● Work item
Count every line of these entries that holds the word "lattice", and reply with the number only.

● Dataset records
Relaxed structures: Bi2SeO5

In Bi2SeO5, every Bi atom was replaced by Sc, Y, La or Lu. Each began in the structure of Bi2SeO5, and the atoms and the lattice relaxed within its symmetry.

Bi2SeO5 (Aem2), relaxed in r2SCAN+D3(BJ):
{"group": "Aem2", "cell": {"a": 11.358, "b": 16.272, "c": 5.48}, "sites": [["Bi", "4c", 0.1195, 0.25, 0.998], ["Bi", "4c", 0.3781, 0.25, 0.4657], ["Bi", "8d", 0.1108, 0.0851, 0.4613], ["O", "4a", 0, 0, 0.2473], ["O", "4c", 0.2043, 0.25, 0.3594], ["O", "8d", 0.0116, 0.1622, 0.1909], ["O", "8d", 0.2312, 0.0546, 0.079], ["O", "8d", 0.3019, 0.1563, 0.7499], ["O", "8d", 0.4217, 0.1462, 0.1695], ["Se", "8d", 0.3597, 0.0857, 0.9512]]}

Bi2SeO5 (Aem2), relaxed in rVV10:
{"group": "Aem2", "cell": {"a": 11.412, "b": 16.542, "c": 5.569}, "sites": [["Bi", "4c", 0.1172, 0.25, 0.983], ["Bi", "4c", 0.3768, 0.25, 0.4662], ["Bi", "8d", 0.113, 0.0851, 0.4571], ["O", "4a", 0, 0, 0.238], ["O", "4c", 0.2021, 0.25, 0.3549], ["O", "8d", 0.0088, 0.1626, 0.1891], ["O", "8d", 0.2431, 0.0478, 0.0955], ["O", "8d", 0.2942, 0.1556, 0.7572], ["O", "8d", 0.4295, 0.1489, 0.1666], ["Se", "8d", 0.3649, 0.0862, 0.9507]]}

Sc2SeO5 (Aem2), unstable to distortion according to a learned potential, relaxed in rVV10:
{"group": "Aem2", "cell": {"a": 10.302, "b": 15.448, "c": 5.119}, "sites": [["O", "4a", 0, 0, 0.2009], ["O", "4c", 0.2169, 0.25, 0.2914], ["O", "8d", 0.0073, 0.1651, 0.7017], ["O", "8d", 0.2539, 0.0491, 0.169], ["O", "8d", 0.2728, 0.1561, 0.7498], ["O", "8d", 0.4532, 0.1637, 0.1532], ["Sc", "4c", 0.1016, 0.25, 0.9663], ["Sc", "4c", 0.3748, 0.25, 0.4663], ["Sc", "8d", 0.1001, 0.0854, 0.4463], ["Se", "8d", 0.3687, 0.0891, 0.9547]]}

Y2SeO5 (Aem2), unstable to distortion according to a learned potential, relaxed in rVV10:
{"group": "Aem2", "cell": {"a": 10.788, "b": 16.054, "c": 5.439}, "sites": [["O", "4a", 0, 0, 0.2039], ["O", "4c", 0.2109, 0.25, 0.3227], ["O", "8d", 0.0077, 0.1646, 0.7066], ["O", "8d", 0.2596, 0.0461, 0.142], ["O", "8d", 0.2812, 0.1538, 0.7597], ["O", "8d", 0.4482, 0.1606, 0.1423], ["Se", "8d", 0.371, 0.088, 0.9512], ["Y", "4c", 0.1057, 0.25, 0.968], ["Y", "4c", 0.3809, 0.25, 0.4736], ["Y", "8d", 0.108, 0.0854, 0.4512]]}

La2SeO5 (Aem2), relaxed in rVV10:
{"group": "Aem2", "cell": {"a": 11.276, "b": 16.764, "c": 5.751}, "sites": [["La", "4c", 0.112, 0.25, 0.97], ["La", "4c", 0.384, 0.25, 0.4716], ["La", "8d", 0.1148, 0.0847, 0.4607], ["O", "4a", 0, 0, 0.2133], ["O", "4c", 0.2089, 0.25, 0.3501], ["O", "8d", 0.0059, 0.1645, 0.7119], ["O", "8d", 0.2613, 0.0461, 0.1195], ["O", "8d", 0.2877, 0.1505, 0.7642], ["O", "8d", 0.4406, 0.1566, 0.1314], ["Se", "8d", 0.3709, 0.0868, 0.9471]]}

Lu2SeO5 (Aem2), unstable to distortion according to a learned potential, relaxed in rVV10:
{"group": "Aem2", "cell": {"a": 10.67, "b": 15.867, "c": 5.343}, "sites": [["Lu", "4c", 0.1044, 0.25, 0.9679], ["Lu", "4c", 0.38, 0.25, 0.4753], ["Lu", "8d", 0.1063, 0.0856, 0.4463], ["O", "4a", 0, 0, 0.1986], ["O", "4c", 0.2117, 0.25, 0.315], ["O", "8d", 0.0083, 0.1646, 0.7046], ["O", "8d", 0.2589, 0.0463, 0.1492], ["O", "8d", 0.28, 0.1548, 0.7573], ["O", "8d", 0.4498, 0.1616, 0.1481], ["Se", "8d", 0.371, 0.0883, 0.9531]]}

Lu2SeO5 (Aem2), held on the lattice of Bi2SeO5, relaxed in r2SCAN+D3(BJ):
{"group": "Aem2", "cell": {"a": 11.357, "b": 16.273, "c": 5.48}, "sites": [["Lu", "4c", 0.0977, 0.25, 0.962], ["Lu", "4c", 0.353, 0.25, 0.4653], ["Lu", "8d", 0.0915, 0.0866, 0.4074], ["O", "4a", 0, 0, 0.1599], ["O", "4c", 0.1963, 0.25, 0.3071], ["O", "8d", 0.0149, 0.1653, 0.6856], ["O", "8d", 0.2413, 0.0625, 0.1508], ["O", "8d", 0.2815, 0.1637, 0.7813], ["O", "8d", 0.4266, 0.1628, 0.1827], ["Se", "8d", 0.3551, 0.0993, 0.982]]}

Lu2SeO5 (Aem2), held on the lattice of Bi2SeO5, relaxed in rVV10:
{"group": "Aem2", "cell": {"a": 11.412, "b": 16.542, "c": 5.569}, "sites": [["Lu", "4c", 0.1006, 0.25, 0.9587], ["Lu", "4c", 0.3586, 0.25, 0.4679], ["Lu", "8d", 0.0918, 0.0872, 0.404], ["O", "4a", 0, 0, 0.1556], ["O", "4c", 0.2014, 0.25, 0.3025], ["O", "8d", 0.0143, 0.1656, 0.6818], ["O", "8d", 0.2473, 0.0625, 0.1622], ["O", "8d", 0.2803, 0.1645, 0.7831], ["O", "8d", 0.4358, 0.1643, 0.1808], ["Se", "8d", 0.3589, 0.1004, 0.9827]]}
---
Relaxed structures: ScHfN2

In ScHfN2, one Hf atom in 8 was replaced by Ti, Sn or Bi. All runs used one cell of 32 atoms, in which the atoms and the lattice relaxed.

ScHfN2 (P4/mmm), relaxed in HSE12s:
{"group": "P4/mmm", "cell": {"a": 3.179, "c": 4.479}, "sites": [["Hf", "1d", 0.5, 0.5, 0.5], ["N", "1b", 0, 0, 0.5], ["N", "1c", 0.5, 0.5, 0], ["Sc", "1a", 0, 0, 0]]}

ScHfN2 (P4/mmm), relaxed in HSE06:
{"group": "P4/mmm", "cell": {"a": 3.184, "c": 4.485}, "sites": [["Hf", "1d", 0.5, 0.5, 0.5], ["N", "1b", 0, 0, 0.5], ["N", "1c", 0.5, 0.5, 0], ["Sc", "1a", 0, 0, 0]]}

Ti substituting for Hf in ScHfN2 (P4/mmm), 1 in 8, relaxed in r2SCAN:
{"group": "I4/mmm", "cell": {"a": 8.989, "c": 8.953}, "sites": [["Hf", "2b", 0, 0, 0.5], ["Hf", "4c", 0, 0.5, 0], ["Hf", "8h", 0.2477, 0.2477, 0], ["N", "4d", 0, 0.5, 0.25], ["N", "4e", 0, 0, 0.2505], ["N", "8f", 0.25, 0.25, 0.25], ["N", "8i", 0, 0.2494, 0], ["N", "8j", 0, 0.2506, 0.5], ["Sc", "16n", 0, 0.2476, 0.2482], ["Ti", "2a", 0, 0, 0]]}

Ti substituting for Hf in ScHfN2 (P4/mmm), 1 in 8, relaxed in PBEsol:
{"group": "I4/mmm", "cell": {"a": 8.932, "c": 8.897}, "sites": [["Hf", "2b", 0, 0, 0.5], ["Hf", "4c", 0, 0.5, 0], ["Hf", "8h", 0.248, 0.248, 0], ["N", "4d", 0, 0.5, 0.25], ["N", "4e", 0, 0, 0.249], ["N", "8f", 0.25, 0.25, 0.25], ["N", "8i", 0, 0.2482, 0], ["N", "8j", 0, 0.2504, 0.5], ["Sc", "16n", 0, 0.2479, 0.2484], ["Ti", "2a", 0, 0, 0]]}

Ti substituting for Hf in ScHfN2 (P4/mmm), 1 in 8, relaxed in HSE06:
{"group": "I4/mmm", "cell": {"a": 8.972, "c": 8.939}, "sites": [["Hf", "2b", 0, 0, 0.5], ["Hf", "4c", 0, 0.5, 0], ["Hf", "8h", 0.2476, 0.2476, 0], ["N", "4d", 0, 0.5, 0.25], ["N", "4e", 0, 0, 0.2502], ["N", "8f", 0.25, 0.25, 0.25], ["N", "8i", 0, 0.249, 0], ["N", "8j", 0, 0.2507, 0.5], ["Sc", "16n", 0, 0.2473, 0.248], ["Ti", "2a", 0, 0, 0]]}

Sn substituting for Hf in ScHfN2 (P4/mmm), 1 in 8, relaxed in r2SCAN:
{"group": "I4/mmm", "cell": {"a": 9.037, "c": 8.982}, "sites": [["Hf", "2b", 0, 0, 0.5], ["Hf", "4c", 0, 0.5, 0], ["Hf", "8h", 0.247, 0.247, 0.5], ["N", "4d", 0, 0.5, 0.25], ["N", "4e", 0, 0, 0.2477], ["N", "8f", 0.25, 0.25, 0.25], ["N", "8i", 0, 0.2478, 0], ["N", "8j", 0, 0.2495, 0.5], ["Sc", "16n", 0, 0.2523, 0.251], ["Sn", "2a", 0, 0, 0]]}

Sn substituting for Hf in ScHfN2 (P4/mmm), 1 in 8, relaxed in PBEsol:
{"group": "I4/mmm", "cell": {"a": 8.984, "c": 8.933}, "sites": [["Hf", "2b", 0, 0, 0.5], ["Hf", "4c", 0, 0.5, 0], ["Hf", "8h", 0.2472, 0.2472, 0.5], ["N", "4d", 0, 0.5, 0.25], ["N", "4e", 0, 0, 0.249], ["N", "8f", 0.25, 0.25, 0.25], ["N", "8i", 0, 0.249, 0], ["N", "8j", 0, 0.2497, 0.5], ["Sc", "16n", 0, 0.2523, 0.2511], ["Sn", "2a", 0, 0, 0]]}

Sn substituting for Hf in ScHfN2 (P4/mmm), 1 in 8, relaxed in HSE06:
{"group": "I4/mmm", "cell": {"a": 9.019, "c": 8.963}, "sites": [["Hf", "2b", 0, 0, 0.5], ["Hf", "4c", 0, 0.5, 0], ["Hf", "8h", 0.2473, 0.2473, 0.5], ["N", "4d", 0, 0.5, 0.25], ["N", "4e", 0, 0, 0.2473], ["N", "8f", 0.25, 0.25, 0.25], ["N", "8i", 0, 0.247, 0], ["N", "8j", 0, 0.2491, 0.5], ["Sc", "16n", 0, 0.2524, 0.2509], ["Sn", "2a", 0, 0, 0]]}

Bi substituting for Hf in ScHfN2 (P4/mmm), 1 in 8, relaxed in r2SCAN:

● Answer to the problem
4